Hi there! This was so helpful to read! I bookmarked you right away. I have never canned jam before, but would love to give 4oz mason jars full of a couple different kind of jam for my wedding favors. I am of course going to try this out before I get closer to the date, which is November, but I had a couple questions for you. How far in advance can I make the jam and store it safely? I have a fear of canning incorrectly and my jam being all moldy or disgusting (I actually dreamed this the other night!) Do you have any tips for me? Any books I should read up on before embarking on this journey? Thanks! Danielle
First of all, please do not have any more nightmares about your jam going bad at your wedding. When I think back to all the weddings of which I have been a part, there are many, many other things you could fret about....for example, my best friend's own mother accidentally stepped on her train and tore the whole back end of her dress off (lesson learned: make sure your maid of honor carries needle and thread and yes, duct tape can fix anything) or another friend who gained 50 lbs in the 6 months before her wedding because she was so stressed out all she could do was eat (lesson learned: make sure you know an excellent dressmaker that can make alterations to a several sizes too small dress look like they were part of the plan). The good news is that traditional fruit jams have so much sugar in them, they aren't going to mold easily unless the seal is broken to your jar. And even then, it is a long shot - in colonial times, people would preserve jam with a disk of wax on the top. Sugar prevents mold growth because it is hygroscopic - i.e. it binds all of the water molecules, so the mold doesn't have enough water to live. My recipe for spoon fruit wouldn't fall into the same camp because it doesn't have enough sugars in it. But jams with added sugar are just fine.

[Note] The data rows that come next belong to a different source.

Relaxed surfaces of HfBCd (P-3m1)

Miller indices refer to the conventional cell with roughly a = 3.2 Å, c = 10.8 Å. A slab's termination, or an adsorbate's site, needn't be the most stable one. Unless it was free, the lattice is the bulk crystal's, which may come from another functional.

A (0001) slab (2 B, 2 Cd and 2 Hf atoms), relaxed in r2SCAN:
6
Lattice="3.1659 0 0 -1.5829 2.7417 0 0 0 23.374" pbc="T T F"
Cd 1.583 0.914 7.46
Hf 0 0 10.009
B 1.583 0.914 11.698
B 0 1.828 11.676
Hf 0 0 13.365
Cd 0 1.828 15.914

A (01-12) slab (10 B, 10 Cd and 10 Hf atoms), relaxed in r2SCAN:
30
Lattice="3.1659 0 0 0 12.1601 0 0 0 25.7275" pbc="T T F"
Hf 0 8.209 7.523
Cd 1.583 5.448 7.572
B 1.583 9.89 7.794
Cd 0 2.789 7.944
Hf 1.583 0.101 8.5
B 0 10.391 8.453
Hf 1.583 9.308 10.09
B 0 11.209 10.078
Cd 0 6.642 10.159
Cd 1.583 4.073 10.436
Hf 0 1.411 10.839
B 1.583 11.666 10.861
B 1.583 0.393 12.467
Hf 0 10.661 12.487
Cd 1.583 7.991 12.816
Cd 0 5.405 12.912
Hf 1.583 2.735 13.24
B 0 0.844 13.26
B 0 1.731 14.867
Hf 1.583 11.985 14.888
Cd 0 9.324 15.291
B 1.583 2.187 15.649
Hf 0 4.089 15.637
Cd 1.583 6.754 15.568
Hf 0 1.136 17.227
B 1.583 3.006 17.275
Cd 1.583 10.608 17.783
B 0 3.507 17.934
Hf 1.583 5.188 18.205
Cd 0 7.948 18.155

A (11-23) slab (16 B, 16 Cd and 16 Hf atoms), relaxed in r2SCAN:
48
Lattice="5.4835 0 0 2.7417 11.847 0 0 0 26.4922" pbc="T T F"
Hf 5.534 8.452 7.591
Cd 6.545 5.375 8.121
B 3.672 9.807 8.193
B 7.329 9.805 8.203
Cd 2.092 2.581 8.47
Hf 5.487 11.292 8.675
Hf 2.761 7.733 8.971
Cd 4.821 1.868 9.287
Cd 3.82 4.816 9.296
B 4.592 9.249 9.637
B 6.406 9.27 9.65
Hf 2.762 10.811 10.181
Hf 5.484 7.11 10.426
Cd 6.414 4.121 10.931
B 7.325 8.647 11.075
B 3.661 8.659 11.077
Cd 1.939 1.242 11.22
Hf 5.499 10.186 11.724
Hf 2.735 6.481 11.87
Cd 3.652 3.53 12.256
B 4.572 8.025 12.523
B 6.404 8.036 12.528
Cd 4.615 0.692 12.671
Hf 2.758 9.577 13.174
Hf 5.467 5.868 13.318
Cd 0.868 2.906 13.821
B 1.822 7.409 13.964
B 3.653 7.42 13.969
Cd 1.832 0.068 14.236
Hf 5.49 8.964 14.622
Hf 2.726 5.259 14.768
Cd 3.544 2.356 15.272
B 4.565 6.786 15.415
B 6.384 6.798 15.418
Cd 7.295 11.324 15.561
Hf 2.741 8.335 16.066
Hf 5.464 4.634 16.312
B 1.819 6.175 16.842
B 3.633 6.197 16.855
Cd 0.663 1.73 17.205
Cd 4.405 10.629 17.197
Hf 5.464 7.712 17.521
Hf 2.738 4.154 17.817
Cd 3.392 1.018 18.022
B 4.553 5.638 18.299
B 6.38 5.64 18.29
Cd 7.164 10.07 18.371
Hf 2.692 6.993 18.901

A (22-41) slab (28 B, 28 Cd and 28 Hf atoms), relaxed in r2SCAN with the first 32 atoms held:
84
Lattice="5.4835 0 0 2.7417 21.7647 0 0 0 25.8709" pbc="T T F"
B 4.57 10.47 10.961
B 6.397 10.489 10.963
Hf 2.742 12.147 11.084
Cd 4.57 14.655 11.267
Cd 6.397 17.128 11.447
Hf 2.742 19.636 11.63
B 4.57 21.295 11.751
B 6.397 21.314 11.752
Hf 5.483 1.207 11.873
Cd 1.828 3.715 12.056
Cd 3.656 6.188 12.236
Hf 5.483 8.696 12.419
B 1.828 10.355 12.54
B 3.656 10.374 12.541
Hf 5.483 12.032 12.662
Cd 7.311 14.54 12.845
Cd 3.656 17.013 13.026
Hf 5.483 19.521 13.209
B 3.656 21.199 13.331
B 7.311 21.179 13.329
Hf 2.742 1.092 13.452
Cd 4.57 3.6 13.635
Cd 0.914 6.073 13.815
Hf 2.742 8.581 13.998
B 4.57 10.239 14.119
B 6.397 10.259 14.12
Hf 2.742 11.917 14.241
Cd 4.57 14.425 14.424
Cd 6.397 16.898 14.604
Hf 2.742 19.406 14.787
B 4.57 21.064 14.908
B 6.397 21.084 14.91
Hf 2.732 9.154 7.692
Cd 1.03 6.464 7.775
B 4.57 10.66 7.868
B 6.392 10.684 7.865
Hf 2.757 12.196 7.881
Cd 4.531 14.845 8.2
Cd 6.412 17.357 8.386
Hf 2.728 20.012 8.463
Hf 5.509 1.274 8.663
B 4.578 21.506 8.654
B 6.397 21.54 8.655
Cd 1.932 3.876 8.795
Cd 3.739 6.394 8.946
Hf 5.487 8.929 9.239
B 1.834 10.574 9.409
B 3.645 10.587 9.412
Hf 5.475 12.238 9.44
Cd 7.331 14.737 9.512
Cd 3.626 17.277 9.714
Hf 5.49 19.764 10
Hf 2.74 1.31 10.237
Cd 4.661 3.819 10.228
B 3.649 21.423 10.196
B 7.322 21.408 10.194
Cd 0.921 6.274 10.775
Hf 2.733 8.807 10.846
Hf 5.492 0.982 15.025
Cd 1.821 3.514 15.096
Cd 3.564 5.969 15.643
Hf 5.486 8.479 15.634
B 1.834 10.131 15.675
B 3.645 10.146 15.677
Hf 5.477 11.789 15.871
Cd 1.857 14.276 16.157
Cd 3.636 16.817 16.359
Hf 5.492 19.315 16.431
B 3.649 20.979 16.462
B 7.322 20.966 16.459
Hf 2.738 0.86 16.632
Cd 4.486 3.395 16.925
Cd 0.81 5.912 17.076
Hf 2.716 8.515 17.208
B 4.57 10.014 17.216
B 6.389 10.047 17.217
Hf 2.756 11.541 17.408
Cd 4.555 14.197 17.484
Cd 6.436 16.708 17.671
Hf 2.726 19.358 17.99
B 4.575 20.869 18.006
B 6.397 20.894 18.003
Cd 1.711 3.325 18.096
Hf 5.493 0.635 18.178

A (11-20) slab (14 B, 14 Cd and 14 Hf atoms), relaxed in r2SCAN:
42
Lattice="5.4835 0 0 0 10.8535 0 0 0 24.4977" pbc="T T F"
Hf 0.017 1.518 7.479
Hf 5.467 9.335 7.479
B 3.653 0.015 7.563
Cd 1.801 4.18 7.634
Cd 3.682 6.673 7.634
B 1.83 10.838 7.563
Cd 4.597 4.151 8.944
Cd 0.887 6.703 8.944
Hf 2.737 1.659 9.032
Hf 2.747 9.195 9.032
B 0.906 0.007 9.109
B 4.577 10.846 9.109
B 3.653 0.01 10.669
Hf 0.008 1.667 10.664
Cd 1.822 4.209 10.717
Cd 3.662 6.645 10.717
Hf 5.475 9.187 10.664
B 1.83 10.843 10.669
B 0.916 0.006 12.249
Hf 2.746 1.667 12.249
Cd 4.592 4.168 12.249
Cd 0.891 6.685 12.249
Hf 2.737 9.186 12.249
B 4.567 10.847 12.249
B 3.653 0.01 13.828
Hf 0.008 1.667 13.833
Cd 1.822 4.209 13.781
Cd 3.662 6.645 13.781
Hf 5.475 9.187 13.833
B 1.83 10.843 13.828
B 0.906 0.007 15.389
B 4.577 10.846 15.389
Hf 2.737 1.659 15.466
Hf 2.747 9.195 15.466
Cd 4.597 4.151 15.554
Cd 0.887 6.703 15.554
B 3.653 0.015 16.934
Cd 1.801 4.18 16.864
Cd 3.682 6.673 16.864
B 1.83 10.838 16.934
Hf 0.017 1.518 17.019
Hf 5.467 9.335 17.019

A (22-43) slab (28 B, 28 Cd and 28 Hf atoms), relaxed in r2SCAN with the first 33 atoms held:
84
Lattice="5.4835 0 0 2.7417 22.2205 0 0 0 26.3036" pbc="T T F"
Hf 5.483 0.281 11.072
Hf 2.742 7.954 11.13
Cd 3.656 16.439 11.366
B 4.57 9.578 11.485
B 6.397 9.597 11.49
Cd 1.828 2.737 11.609
Hf 2.742 11.222 11.845
Hf 5.483 18.895 11.903
Cd 3.656 5.159 12.139
B 3.656 20.538 12.263
B 7.311 20.519 12.259
Cd 4.57 13.678 12.382
Hf 5.483 22.163 12.618
Hf 5.483 7.616 12.677
Cd 6.397 16.1 12.912
B 1.828 9.24 13.032
B 3.656 9.259 13.036
Cd 4.57 2.399 13.156
Hf 5.483 10.883 13.391
Hf 2.742 18.557 13.45
Cd 0.914 4.821 13.685
B 4.57 20.181 13.805
B 6.397 20.2 13.809
Cd 1.828 13.34 13.929
Hf 2.742 7.278 14.223
Hf 2.742 21.824 14.165
Cd 3.656 15.762 14.459
B 4.57 8.902 14.578
B 6.397 8.921 14.582
Cd 1.828 2.06 14.702
Hf 2.742 10.545 14.938
Hf 5.483 18.219 14.996
Cd 3.656 4.483 15.232
Cd 1.141 6.11 7.792
Hf 2.745 8.778 8.052
B 4.589 10.228 8.454
B 6.404 10.256 8.453
Cd 3.801 17.07 8.465
Cd 2.193 3.494 8.655
Hf 2.777 11.746 8.676
Hf 5.476 19.745 8.82
Cd 3.854 5.882 8.899
Cd 4.658 14.318 9.183
B 3.645 21.211 9.246
B 7.315 21.197 9.242
Hf 2.732 0.51 9.469
Cd 4.871 2.959 9.568
Hf 5.507 8.319 9.557
Cd 6.485 16.8 9.654
B 1.845 9.918 9.961
B 3.656 9.928 9.967
Hf 5.486 11.56 10.241
Hf 2.743 19.269 10.324
Cd 1.91 14.051 10.587
Cd 0.92 5.468 10.724
B 4.575 20.862 10.742
B 6.388 20.884 10.743
B 7.309 19.845 15.34
B 3.648 19.857 15.34
Cd 4.563 13.051 15.367
Hf 5.49 21.494 15.692
Hf 5.496 6.943 15.834
B 1.839 8.576 16.101
B 3.651 8.586 16.105
Cd 6.309 15.411 16.294
Cd 4.458 1.775 16.408
Hf 5.478 10.192 16.512
Hf 2.73 17.909 16.619
Cd 0.873 4.166 16.862
B 4.561 19.53 16.855
B 6.375 19.544 16.87
Cd 1.751 12.666 17.152
Hf 2.72 21.165 17.234
Hf 2.723 6.751 17.374
B 4.576 8.251 17.614
B 6.399 8.278 17.615
Cd 1.682 1.392 17.691
Cd 3.57 15.168 17.679
Hf 2.756 9.738 18.008
Hf 5.447 17.748 18.181
Cd 4.451 12.432 18.308
B 3.631 19.276 18.381
B 7.297 19.266 18.393
Hf 5.43 20.726 18.721

A (11-22) slab (14 B, 14 Cd and 14 Hf atoms), relaxed in r2SCAN with the first 16 atoms held:
42
Lattice="5.4835 0 0 0 11.3058 0 0 0 25.7584" pbc="T T F"
B 1.828 9.523 11.005
B 3.656 9.542 11.01
Cd 0.914 5.07 11.355
Hf 0 11.138 11.476
Hf 2.742 7.484 12.059
Cd 1.828 2.246 12.18
B 0.914 9.099 12.53
B 4.57 9.08 12.524
Cd 3.656 4.627 12.874
Hf 2.742 10.695 12.995
Hf 0 7.041 13.578
Cd 4.57 1.803 13.7
B 1.828 8.637 14.044
B 3.656 8.656 14.049
Cd 0.914 4.184 14.394
Hf 0 10.252 14.515
Hf 0.044 8.898 7.58
B 1.843 10.32 8.022
B 3.664 10.335 8.011
Hf 0.03 0.527 8.332
Cd 1.049 5.943 8.414
Cd 1.895 3.104 9.004
Hf 2.757 8.357 9.033
B 4.585 9.949 9.511
B 0.914 9.961 9.525
Cd 3.75 5.479 9.675
Hf 2.744 0.261 9.871
Cd 4.647 2.702 10.44
Hf 5.472 7.919 10.555
Cd 1.828 1.396 15.098
Hf 2.742 6.592 15.146
B 0.903 8.209 15.543
B 4.576 8.188 15.541
Hf 2.727 9.77 16.06
Cd 3.353 3.815 16.423
Hf 0.004 6.262 16.694
Cd 4.366 0.852 16.899
B 1.831 7.766 17.019
B 3.648 7.783 17.025
Cd 0.55 3.219 17.288
Hf 0.002 9.193 17.538
Cd 1.591 0.545 17.969

A (11-22) slab (14 B, 14 Cd and 14 Hf atoms), relaxed in r2SCAN with the first 18 atoms held:
42
Lattice="5.4835 0 0 0 11.3058 0 0 0 26.4626" pbc="T T F"
Hf 2.742 7.484 11.243
Cd 1.828 2.246 11.365
B 0.914 9.099 11.714
B 4.57 9.08 11.709
Cd 3.656 4.627 12.059
Hf 2.742 10.695 12.18
Hf 0 7.041 12.763
Cd 4.57 1.803 12.884
B 1.828 8.637 13.229
B 3.656 8.656 13.234
Cd 0.914 4.184 13.578
Hf 0 10.252 13.7
Hf 2.742 6.598 14.283
Cd 1.828 1.36 14.404
B 4.57 8.194 14.748
B 0.914 8.212 14.754
Cd 3.656 3.74 15.098
Hf 2.742 9.809 15.219
Cd 1.114 5.916 7.763
Hf 2.756 8.492 8.241
B 0.918 9.948 8.73
B 4.576 9.921 8.728
Cd 3.81 5.467 9.028
Hf 2.765 0.127 9.068
Cd 4.603 2.665 9.67
Hf 0.011 7.93 9.711
B 1.839 9.514 10.213
B 3.651 9.529 10.222
Cd 0.99 4.986 10.605
Hf 5.478 11.138 10.589
Cd 4.494 1 15.857
Hf 0.006 6.155 15.873
B 1.832 7.764 16.241
B 3.644 7.779 16.25
Cd 0.881 3.321 16.793
Hf 5.473 9.362 16.752
Cd 1.674 0.52 17.435
Hf 2.718 5.86 17.394
B 4.566 7.345 17.732
B 0.907 7.372 17.735
Hf 2.728 8.801 18.222
Cd 4.37 0.07 18.699

A (22-43) slab (28 B, 28 Cd and 28 Hf atoms), relaxed in r2SCAN with the first 34 atoms held:
84
Lattice="5.4835 0 0 2.7417 22.2205 0 0 0 26.8411" pbc="T T F"
Cd 3.656 16.439 11.366
B 4.57 9.578 11.485
B 6.397 9.597 11.49
Cd 1.828 2.737 11.609
Hf 2.742 11.222 11.845
Hf 5.483 18.895 11.903
Cd 3.656 5.159 12.139
B 3.656 20.538 12.263
B 7.311 20.519 12.259
Cd 4.57 13.678 12.382
Hf 5.483 22.163 12.618
Hf 5.483 7.616 12.677
Cd 6.397 16.1 12.912
B 1.828 9.24 13.032
B 3.656 9.259 13.036
Cd 4.57 2.399 13.156
Hf 5.483 10.883 13.391
Hf 2.742 18.557 13.45
Cd 0.914 4.821 13.685
B 4.57 20.181 13.805
B 6.397 20.2 13.809
Cd 1.828 13.34 13.929
Hf 2.742 7.278 14.223
Hf 2.742 21.824 14.165
Cd 3.656 15.762 14.459
B 4.57 8.902 14.578
B 6.397 8.921 14.582
Cd 1.828 2.06 14.702
Hf 2.742 10.545 14.938
Hf 5.483 18.219 14.996
Cd 3.656 4.483 15.232
B 7.311 19.843 15.351
B 3.656 19.862 15.356
Cd 4.57 13.002 15.475
Cd 1.092 6.131 7.755
Hf 2.76 8.716 8.078
B 4.585 10.182 8.454
B 6.405 10.207 8.452
Cd 3.778 17.05 8.457
Hf 2.773 11.704 8.659
Hf 5.47 19.713 8.824
Cd 3.794 5.782 9.058
Cd 4.646 14.293 9.169
B 3.649 21.2 9.228
B 7.307 21.172 9.225
Hf 2.757 0.48 9.469
Hf 5.497 8.272 9.582
Cd 6.468 16.786 9.668
Cd 4.612 3.044 9.883
B 1.844 9.893 9.963
B 3.654 9.908 9.972
Hf 5.486 11.538 10.222
Hf 2.743 19.257 10.322
Cd 1.906 14.036 10.559
Cd 0.993 5.415 10.669
B 4.573 20.856 10.735
B 6.385 20.868 10.74
Hf 5.469 0.283 11.006
Hf 2.738 7.946 11.151
Hf 5.487 21.494 15.69
Hf 5.498 6.937 15.835
B 1.84 8.572 16.101
B 3.652 8.584 16.106
Cd 4.491 1.805 16.172
Cd 6.32 15.404 16.282
Hf 5.482 10.184 16.519
Hf 2.739 17.902 16.619
B 4.571 19.533 16.869
B 6.381 19.547 16.878
Cd 0.871 4.176 16.958
Cd 1.758 12.655 17.173
Hf 2.728 21.169 17.259
Hf 2.726 6.74 17.372
B 4.577 8.24 17.613
B 6.402 8.268 17.616
Cd 3.58 15.147 17.672
Cd 1.69 1.438 17.783
Hf 2.755 9.727 18.017
Hf 5.452 17.736 18.182
Cd 4.447 12.391 18.384
B 7.304 19.233 18.389
B 3.64 19.258 18.387
Hf 5.465 20.725 18.763
Cd 4.391 1.089 19.086

A (12-33) slab (22 B, 22 Cd and 22 Hf atoms), relaxed in r2SCAN with the first 25 atoms held:
66
Lattice="8.3762 0 0 -0.5983 11.29 0 0 0 26.2436" pbc="T T F"
Cd 6.581 5.262 11.125
B 1.197 0.942 11.284
Hf 7.18 10.538 11.41
Hf 4.786 2.749 11.485
B 2.991 1.056 11.611
Cd 5.385 8.026 11.77
Cd 3.59 5.547 12.121
B 6.581 1.227 12.28
Hf 4.188 10.824 12.406
Hf 1.795 3.034 12.481
B 0 1.341 12.607
Cd 2.393 8.311 12.766
Cd 0.598 5.832 13.117
B 3.59 1.513 13.276
Hf 1.197 11.109 13.402
Hf 7.18 3.32 13.477
B 5.385 1.626 13.603
Cd 7.778 8.597 13.762
Cd 5.983 6.118 14.113
B 0.598 1.798 14.273
Hf 7.18 0.104 14.398
Hf 4.188 3.605 14.474
B 2.393 1.912 14.599
Cd 4.786 8.882 14.759
Cd 2.991 6.403 15.109
Hf -0.003 1.537 7.581
B 6.734 0.02 7.705
Cd 6.981 4.398 8.232
Hf 7.774 9.869 8.321
B 1.792 0.183 8.373
Hf 5.373 1.789 8.463
B 3.518 0.276 8.698
Cd 5.924 7.218 8.726
Cd 4.097 4.701 9.016
Hf 4.789 10.069 9.239
B 7.212 0.404 9.35
Hf 2.396 2.21 9.541
Cd 2.976 7.47 9.608
B 0.606 0.514 9.669
Cd 1.185 5.008 9.954
B 4.184 0.663 10.304
Hf 1.809 10.274 10.368
Hf 7.78 2.484 10.504
Cd 0.028 7.721 10.548
B 5.973 0.768 10.608
B 5.992 2.088 15.283
Hf 4.191 0.392 15.392
Hf 1.176 3.891 15.496
B 7.779 2.198 15.579
Cd 1.813 9.123 15.626
B 2.979 2.359 16.213
Hf 1.194 0.668 16.372
B 4.745 2.475 16.541
Cd 0.061 6.671 16.542
Hf 6.58 4.099 16.619
Cd 7.179 9.453 16.919
B 0.066 2.622 17.177
Cd 5.529 6.95 17.339
Hf 6.589 1.121 17.452
B 1.791 2.729 17.489
Hf 3.567 4.342 17.534
Cd 4.37 9.823 17.817
Cd 2.711 7.347 18.012
B 5.225 2.886 18.174
Hf 3.545 1.379 18.351
Cd 1.407 9.929 18.481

All new canners worry about botulism, but I am here to tell you to rest easy, because it is impossible to get botulism from most canned fruit products. Why? Because most fruit is very acidic, and botulism spores can't live in environments where the pH is lower than 4.6. Most fruit falls in the high acidic range. Plus, when making jam, canners often add lemon juice to insure pectin formation, and that further acidifies your end product. So, there's no worries about food safety and making fruit jams for your wedding guests.
The USDA says that canned goods are good for a year after canning, and then after that, quality may degrade. So the time get started is NOW for your November wedding, because the fruit will be at it's best in summer. Over the course of the summer, you can make many batches every weekend and have lots of different flavors for your guests, and you and your sweetie can taste test them all. My favorite canning book, for veterans and novices alike, is Ball Complete Book of Home Preserving.
It will teach you everything you need to know about canning, and it has many different recipes for you to try. Also, there's a great article in Martha Stewart about making jams for wedding favors. I also keep as board devoted to canning labels on Pinterest. Check it out! Happy wedding and don't worry, your wedding will be fantastic and it will be over in an instant. My wedding day was the fastest day in my life 20 years ago. Just remember the duct tape and everything will be okay!